Monday, October 19, 2009

Science Reporting Ethics

Do you have any thoughts on the ethics of blogging about scientific presentations?

The issue (for you non-scientists out there) is that scientists generally give presentations (whether to departments or international meetings) with the assumption that what they display, say or imply probably won't travel very far outside the room.

So, how do you report something that isn't meant as public knowledge?

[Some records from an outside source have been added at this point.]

Machine-learning estimates, not calculations

Within estimated r2SCAN+rVV10, P63/mmc MnAs(10-10) on P63/mmc Ta2GaC(0001) is found to have a work of separation of 3.21 J/m².
Within estimated r2SCAN+rVV10, a film of tetragonal Zr3Te(100) on hexagonal LiPd(10-10) is found to have a work of separation of 3.18 J/m².
Within estimated r2SCAN+rVV10, R-3m TlBiS2(10-14) on P42/mnm TiO2(101) is found to have a work of separation of 0.78 J/m².
Within estimated r2SCAN+rVV10, a film of fcc Th(100) on orthorhombic RuAs2(010) (remark: this method failed a lab check: work of separation) is found to have a work of separation of 2.67 J/m².
a film of orthorhombic Sr2PdO3(001) on trigonal HfS2(0001) was studied in estimated r2SCAN+rVV10, where its work of separation equals 0.49 J/m².
Immm Ti3B4(001) on P-3m1 CaMg2Sb2(10-11) was studied in estimated r2SCAN+rVV10 (remark: this method failed a lab check: work of separation), where its work of separation equals 1.31 J/m².
Within estimated r2SCAN+rVV10, a film of tetragonal Sr2Nb5O9(001) on tetragonal SrS2(112) (remark: this method failed a lab check: work of separation) is found to have a work of separation of 1.05 J/m².
a film of rhombohedral MoS2(0001) on defect chalcopyrite ZnAl2Se4(100) was studied in estimated r2SCAN+rVV10, where its work of separation equals 0.16 J/m².
a film of orthorhombic Ag3Sn(001) on fcc Pb(100) was studied in estimated r2SCAN+rVV10, where its work of separation equals 1.12 J/m².
a film of monoclinic BiSe2(100) on zinc-blende ZnTe(100) was studied in estimated r2SCAN+rVV10, where its work of separation equals 0.66 J/m².
a film of hexagonal TaB2(10-11) on β-Lu2Si2O7(010) was studied in estimated r2SCAN+rVV10 (remark: this method failed a lab check: work of separation), where its work of separation equals 0.83 J/m².
a film of rhombohedral MnTiO3(01-12) on cubic GaP(110) was studied in estimated r2SCAN+rVV10, where its work of separation equals 0.66 J/m².
Within estimated r2SCAN+rVV10, a film of CsCl-type PrHg(110) on tetragonal CuGaS2(103) (remark: this method failed a lab check: work of separation) is found to have a work of separation of 1.98 J/m².
a film of hexagonal Sr(0001) on tetragonal MnPd(110) was studied in estimated r2SCAN+rVV10, where its work of separation equals 2.07 J/m².
Within estimated r2SCAN+rVV10, P4/nmm Ta2Se(001) on P42/mnm SnO2(100) (remark: this method failed a lab check: work of separation) is found to have a work of separation of 0.51 J/m².
a film of hexagonal PtSn(10-11) on hexagonal TaS2(0001) was studied in estimated r2SCAN+rVV10, where its work of separation equals 1.32 J/m².
a film of rhombohedral NaHF2(01-12) on HfO2(001) [Pbca] was studied in estimated r2SCAN+rVV10, where its work of separation equals 1.44 J/m².
a film of orthorhombic ZrGe2(010) on rhombohedral KYS2(10-11) was studied in estimated r2SCAN+rVV10 (remark: this method failed a lab check: work of separation), where its work of separation equals 0.8 J/m².
Within estimated r2SCAN+rVV10, a film of cubic YZn(100) on C15 YNi2(111) is found to have a work of separation of 3.11 J/m².
Pm-3m NbO(110) on P4/nmm AgLaOS(001) was studied in estimated r2SCAN+rVV10 (remark: this method failed a lab check: work of separation), where its work of separation equals 2.01 J/m².
Within estimated r2SCAN+rVV10, a film of cubic ScSe(100) on L12 HfIr3(110) is found to have a work of separation of 3.62 J/m².
Within estimated r2SCAN+rVV10, a film of tetragonal Sn(101) on rhombohedral Pt2Te3(0001) is found to have a work of separation of 0.53 J/m².
a film of cubic HfB12(110) on rhombohedral Ag3AsSe3(11-20) was studied in estimated r2SCAN+rVV10 (remark: this method failed a lab check: work of separation), where its work of separation equals 2 J/m².
Within estimated r2SCAN+rVV10, a film of hexagonal Ta5N6(10-10) on trigonal SrSb2O6(10-12) (remark: this method failed a lab check: work of separation) is found to have a work of separation of 2.98 J/m².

For me, it's not so much an issue of presenting "scoopable" data out to the wider world because I generally blog from ideas (usually anecdotal) given in presenters' introductions - which I try to tie into other ideas I've been exposed to. What I don't want to do is imply that the author has opinions they didn't state (or don't want to announce publicly), not give credit where it's due, have to approach every person and ask them if it's ok or never talk about stuff presenters say in the first place.

Any thoughts?

1 comment:

  1. I think this is pretty straightforward. Though talks are not usually intended as entirely public, it's certainly true that anyone in the audience can leave and tell their friends, coworkers, etc. about the talk. So blogging it doesn't seem much different ethically. Reproducing a talk would be a problem, but reporting on it doesn't seem to be a big deal to me. It does, however, require a higher standard of journalism than chatting about a talk over beer with a coworker would.